In her research, Dr Cook found people under the age of 18 being able to sign up to BNPL, despite not being legally allowed to do so.

“It also leaves the door open for the situations of coercion where someone’s making an account on someone else’s behalf, when they probably wouldn’t want to be or shouldn’t be.”

This lack of compliance checking has also resulted in users with potential credit issues signing up for BNPL.

“How is it possible for a young woman on a Youth Allowance of $522 a fortnight to end up with $8,000 of BNPL debt?” Fiona Guthrie, chief executive of Financial Counselling Australia, asks.

Grant says his research has also found users with maxed out credit cards were signing up to BNPL.

Often it’s meant that when it came to choosing which debts to pay off first, the related fees for credit repayments weren’t a priority.

“What we did find is that [credit card repayments were] lowest on the consumers’ pecking order of ‘I want to pay this’,” he says.

A persistent criticism of BNPL is how small purchases can spiral into larger debts.

Dr Cook says this is of particular concern for young people who may not be across the required obligations of BNPL.

“[Young people] did not necessarily understand that if they missed payments on their BNPLs, beyond being charged a late payment fee, they could also be pursued for payment. And they didn’t necessarily understand that their account could eventually be referred to debt collectors,” she says.

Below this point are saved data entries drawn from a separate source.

Machine-learning estimates, not calculations

| compound | symmetry | case | method | result |
|---|---|---|---|---|
| ZnS | F-43m | Ge interstitial [+2], zinc-blende | estimated r2SCAN | migration barrier 0.85 eV |
| Ni | Fm-3m | C on Ni moving with a neighbouring V_Ni, fcc | surrogate r2SCAN | hopping barrier for long-range diffusion 1.23 eV |
| CdTe | F-43m | migration of interstitial iodine, zinc-blende, charge +1 | ML-r2SCAN | hopping barrier for long-range diffusion 0.87 eV |
| GeO2 | - | Br interstitial with charge +3, α-quartz | estimated r2SCAN | migration energy 1.13 eV |
| MgO | Fm-3m | Cl_O bound to a nearest-neighbour O vacancy with charge +3, rock-salt | ML-HSE06 | activation energy for migration 2.21 eV |
| bulk hexagonal BN | - | Cr on interstitial sites with charge 0 | surrogate r2SCAN | activation energy for migration 0.28 eV |
| TiSi2 | Fddd | Cd migration by the vacancy mechanism, C54, on Si's site, paired with a vacancy of Si | ML-r2SCAN | kinetic barrier to long-range diffusion 1.35 eV |
| Ga2O3 | C2/m | vanadium migration by the interstitial mechanism, β-phase, charge +1 | surrogate r2SCAN meta-GGA | migration barrier 0.51 eV |
| zinc-blende ZnSe | - | interstitially diffusing Sb in charge state +1 | ML-r2SCAN | energy barrier for diffusion (excluding formation) 0.62 eV |
| 3C-SiC | - | Sn interstitial carrying total charge 0 | ML-predicted r2SCAN | activation energy for migration 2.24 eV |
| zinc-blende AlAs | - | +2 state of diffusing S interstitials | surrogate HSE06 | migration energy 1.25 eV |
| GaSb | - | Mn interstitial carrying total charge 0, zinc-blende | ML-predicted r2SCAN | migration enthalpy 0.34 eV |
| rhombohedral YOF | - | interstitial W atom in charge state 0 | ML-estimated r2SCAN | diffusion barrier 1.92 eV |
| NiSi | Pnma | C migration by the vacancy mechanism, orthorhombic, on Ni's site, paired with a vacancy of Ni | ML-estimated r2SCAN | migration enthalpy 1.91 eV |
| zinc-blende BAs | - | mobile interstitial Hf in charge state +1 | estimated r2SCAN | diffusion barrier 2.96 eV |
| zinc monoxide | - | vanadium interstitial migration, +1 charge state | estimated DFT-HSE06 | migration barrier 1.07 eV |
| LiTaO3 | R3c | H_i(-1), rhombohedral | estimated r2SCAN | energy barrier for diffusion (excluding formation) 0.76 eV |
| SnO | P4/nmm | interstitial Hf atom with charge +2, tetragonal | ML-estimated r2SCAN | migration barrier 1.4 eV |
| bulk 2H-WSe2 | - | interstitial Hf atoms carrying total charge +4 | ML-estimated r2SCAN | hopping barrier for long-range diffusion 1.69 eV |
| ZnTe | F-43m | Ti migration by the vacancy mechanism, zinc-blende, on Zn's site, paired with a vacancy of Zn, charge 0 | ML-r2SCAN | rate-limiting migration barrier 1.42 eV |
| monoclinic ZrO2 | - | mobile interstitial N in charge state +1 | ML-HSE06 | rate-limiting migration barrier 2.68 eV |
| La2O3 | - | Cl_O with a neighbouring V_O carrying total charge +3, hexagonal | ML-r2SCAN | migration barrier 1.25 eV |
| bixbyite Y2O3 | - | +1 state of interstitial Cl atoms | ML-estimated HSE06 | migration barrier 1.82 eV |
| Rh | Fm-3m | gallium migration by the vacancy mechanism, fcc, on Rh's site, paired with a vacancy of Rh | ML-estimated r2SCAN | kinetic barrier to long-range diffusion 1.71 eV |
| zinc-blende InP | - | diffusing H interstitials with charge -1 | ML-predicted HSE06 | migration barrier 1.12 eV |
| LaAlO3 | R-3c | interstitial As in charge state +5, rhombohedral | surrogate HSE06 | migration energy 2.77 eV |
| In2O3 | Ia-3 | interstitial Pt atoms in charge state +4, bixbyite | surrogate HSE06 | activation energy for migration 1.87 eV |
| polar orthorhombic HfO2 | - | vanadium diffusing interstitially, neutral | ML-r²SCAN | migration barrier 2.24 eV |
| GaP | - | Li(Ga) diffusing via V(Ga), q = -5, zinc-blende | ML-predicted r2SCAN | hopping barrier for long-range diffusion 1.78 eV |
| Si | Fd-3m | Sc migration by the interstitial mechanism, diamond-cubic, charge +3 | ML-r2SCAN | kinetic barrier to long-range diffusion 1.35 eV |
| Y3Al5O12 | Ia-3d | interstitial Mo atom in charge state +1, garnet | ML-HSE06 | migration enthalpy 1.06 eV |
| Au | Fm-3m | migration of interstitial fluorine, fcc | ML-estimated r2SCAN | kinetic barrier to long-range diffusion 0.35 eV |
Calculated results with some random noise added

1. diamond cubic Si, substitutional Pt on the Si site immediately neighbouring one F atom in an interstitial position: approximate HSE06 neutral complex dissociation energy 0.76 eV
Surrogate-model predictions

* I4/mmm Na4OI2(001) on R-3 BaSnF6(10-10): ML-estimated r²SCAN+rVV10 ideal work of separation 0.2 J/m^2
* hexagonal TaSi₂(0001) with a cubic YPt₃(111) overlayer: ML-estimated r²SCAN+rVV10 ideal work of separation 3.9 J/m^2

Estimates for ideal, clean interfaces

α-Ta(100) on a cubic NaCl(110) substrate by surrogate r2SCAN+rVV10 (remark: this method failed a lab check: work of separation) => work of interfacial separation 0.77 J/m2
cubic La(100) on an orthorhombic Bi2GeO5(100) substrate by surrogate r2SCAN+rVV10 (remark: this method failed a lab check: work of separation) => work of interfacial separation 3.51 J/m2
cubic Ir(100) on an orthorhombic IrSi(101) substrate by surrogate r2SCAN+rVV10 => work of interfacial separation 4.77 J/m2
CdI2-type PdTe2(0001) on a hexagonal MoSe2(0001) substrate by surrogate r2SCAN+rVV10 (remark: this method failed a lab check: work of separation) => work of interfacial separation 0.33 J/m2
Pm-3m ThRh3(110) on Cmcm Sr2Ta2O7(010) by surrogate r2SCAN+rVV10 (remark: this method failed a lab check: work of separation) => work of interfacial separation 1.53 J/m2
hexagonal close-packed Os(0001) on a cubic ZnTe(110) substrate by surrogate r2SCAN+rVV10 (remark: this method failed a lab check: work of separation) => work of interfacial separation 1.84 J/m2
interface between CoAl(110) and ZrO2-ended BaZrO3(001) (cubic perovskite type) by surrogate r2SCAN+rVV10 (remark: this method failed a lab check: a work of adhesion's change between two substrates) => work of separation (WoS) 1.25 J/m2
orthorhombic V2C(110) on an orthorhombic ScAlO3(001) substrate by surrogate r2SCAN+rVV10 (remark: this method failed a lab check: work of separation) => work of interfacial separation 2.6 J/m2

Machine-learning estimates, not calculations

ScTaO4 (11-1) (P2/c)/Ba2ZnAs2 (010) (Ibam) was studied in estimated r2SCAN+rVV10, where its work of separation equals 0.75 J/m².
Within estimated r2SCAN+rVV10, Zn (0001) (P63/mmc)/CdCl2 (0001) (R-3m) (remark: this method failed a lab check: work of separation) is found to have a work of separation of 0.26 J/m².
SrPd5 (10-10) (P6/mmm)/ThCu2P2 (0001) (P-3m1) was studied in estimated r2SCAN+rVV10 (remark: this method failed a lab check: work of separation), where its work of separation equals 2.48 J/m².
Within estimated r2SCAN+rVV10, ThN (111) (Fm-3m)/NiSi (111) (Pnma) is found to have a work of separation of 3.94 J/m².
TiW (110) (Fd-3m) [bcc (110)]/TaB2 (10-12) (P6/mmm) was studied in estimated r2SCAN+rVV10, where its work of separation equals 4.65 J/m².
Within estimated r2SCAN+rVV10, SrPd2 (100) (Fd-3m)/Al (100) (Fm-3m) is found to have a work of separation of 3.19 J/m².
Within estimated r2SCAN+rVV10, Fe(110) on HfO2(100) (polar orthorhombic hafnia structure) (remark: this method failed a lab check: a work of adhesion's change between two substrates) is found to have a work of separation of 1.76 J/m².
TaTe2 (20-1) (C2/m)/PtIn2 (110) (Fm-3m) was studied in estimated r2SCAN+rVV10, where its work of separation equals 0.84 J/m².
Within estimated r2SCAN+rVV10, Nb2Se (100) (C2/m)/TiTc (110) (Pm-3m) is found to have a work of separation of 3 J/m².
Within estimated r2SCAN+rVV10, ScRh3 (100) (Pm-3m)/NaN3 (01-12) (R-3m) (remark: this method failed a lab check: work of separation) is found to have a work of separation of 0.91 J/m².
TmMg (100) (Pm-3m)/WC (10-10) (P-6m2) was studied in estimated r2SCAN+rVV10, where its work of separation equals 4.09 J/m².
Be (0001) (P63/mmc)/SiGe (110) (F-43m) was studied in estimated r2SCAN+rVV10 (remark: this method failed a lab check: work of separation), where its work of separation equals 2.09 J/m².
Within estimated r2SCAN+rVV10, Co (111) (Fm-3m)/RuGa2 (001) (Fddd) (remark: this method failed a lab check: work of separation) is found to have a work of separation of 3.68 J/m².
Within estimated r2SCAN+rVV10, Mo3Al2C (100) (P4132)/HfGeO4 (001) (I41/a) (remark: this method failed a lab check: work of separation) is found to have a work of separation of 2.12 J/m².
Within estimated r2SCAN+rVV10, Pnma Ni2Si(100) on Pnma NiGe(001) is found to have a work of separation of 3.11 J/m².
Within estimated r2SCAN+rVV10, Fe3Al (100) (Fm-3m)/Gd3BiO3 (100) (C2/m) (remark: this method failed a lab check: work of separation) is found to have a work of separation of 2.55 J/m².
Ba3In2O6 (001) (I4/mmm)/Sr2ZnN2 (001) (I4/mmm) was studied in estimated r2SCAN+rVV10, where its work of separation equals 0.78 J/m².
Cu6Sn5 (100) (C2/c)/Ti3B4 (001) (Immm) was studied in estimated r2SCAN+rVV10, where its work of separation equals 2.7 J/m².
Within estimated r2SCAN+rVV10, NbB (001) (Cmcm)/In (001) (I4/mmm) is found to have a work of separation of 2.38 J/m².
Within estimated r2SCAN+rVV10, Fm-3m Rh(100) on P63/mmc MoS2(0001) (remark: this method failed a lab check: work of separation) is found to have a work of separation of 2.01 J/m².
the Na (110)–MoSi-ended Mo3Si (001) interface was studied in estimated r2SCAN+rVV10 (remark: this method has passed no lab check, and failed one on pairs that react), where its work of separation equals 1.52 J/m².
Within estimated r2SCAN+rVV10, SrRuO3 (100) (Pnma)/CaAg (001) (Cmcm) is found to have a work of separation of 2.74 J/m².
Within estimated r2SCAN+rVV10, Ni3Sn4 (001) (C2/m)/PmPo (100) (Fm-3m) is found to have a work of separation of 1.39 J/m².
SrZrO3 (101) (Pnma)/BaZrN2 (001) (P4/nmm) was studied in estimated r2SCAN+rVV10, where its work of separation equals 2.67 J/m².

Dr Cook says half of the young BNPL users surveyed “didn’t have a good sense of what to do if they got into trouble if they were unable to meet repayments”.

“If they were experiencing hardship, they didn’t have any sense of where to seek help, how to seek help, what that might look like, which we also found quite concerning.”

This can result in severe debt, which could drastically harm those in lower socio-economic groups.

“A couple of years ago, [ASIC] were seeing people were getting BNPL and then struggling to pay it off  … [they’d be] going without essentials, to say ‘I want to pay off my BNPL debt, I guess I can’t eat this week’.”

He says often this group of people were taking on BNPL loans and then relying on a financial loan to pay off that debt.

Guthrie says she’s concerned that BNPL products can create “debt spirals”, which force vulnerable users to rely on it for things like food and electricity.

“You might think it’s a small amount of debt, so you’d make one payment, then you’re going to make another one, and you might have got some more [BNPL] in between times. And so it snowballs.”

Regulations are coming. In November, Treasury released a paper that agreed control measures should be put in place.

“A lot of Australians are racking up unaffordable debts,” Financial Services Minister Stephen Jones said at the time.

“It seems to us that it makes sense to have some credit controls in place.”

The minister said he hoped legislation for regulation would pass by the end of 2023. One option being considered is self-regulation .

Experts were not convinced on the viability of that option. “The idea that we would allow an industry to self regulate when it’s providing a credit product, which can cause harm to a number of people is just ludicrous,” Guthrie says.

The other two options for regulation under consideration involve incorporating BNPL into the National Credit Act (NCA), the legislation designed to ensure credit and lending facilities engage in safe practice.

Some argue that a partial inclusion of BNPL into NCA is the smartest approach. The University of Sydney’s Andrew Grant describes this as the “Goldilocks” option.

“We have to think of how the regulation will affect the industry overall. And it’s a degree of proportionality … if I’m buying a $100 pair of shoes, do we need to do a full responsible lending and credit check?”

“Finding the right balance where the BNPL industry can still exist, without being overly regulated, is I think what most people would be thinking is about the happy medium.”

Not everyone agrees, and critics say this legislation should be focused on protecting vulnerable users.

“It’s a strange argument to say that we should allow a business to continue if it actually harms people,” Guthrie says.

“Whether businesses continue or not is not an issue that should be at the forefront of the government’s mind. It’s whether the products are provided safely, and the credit actually helps people rather than harms them.”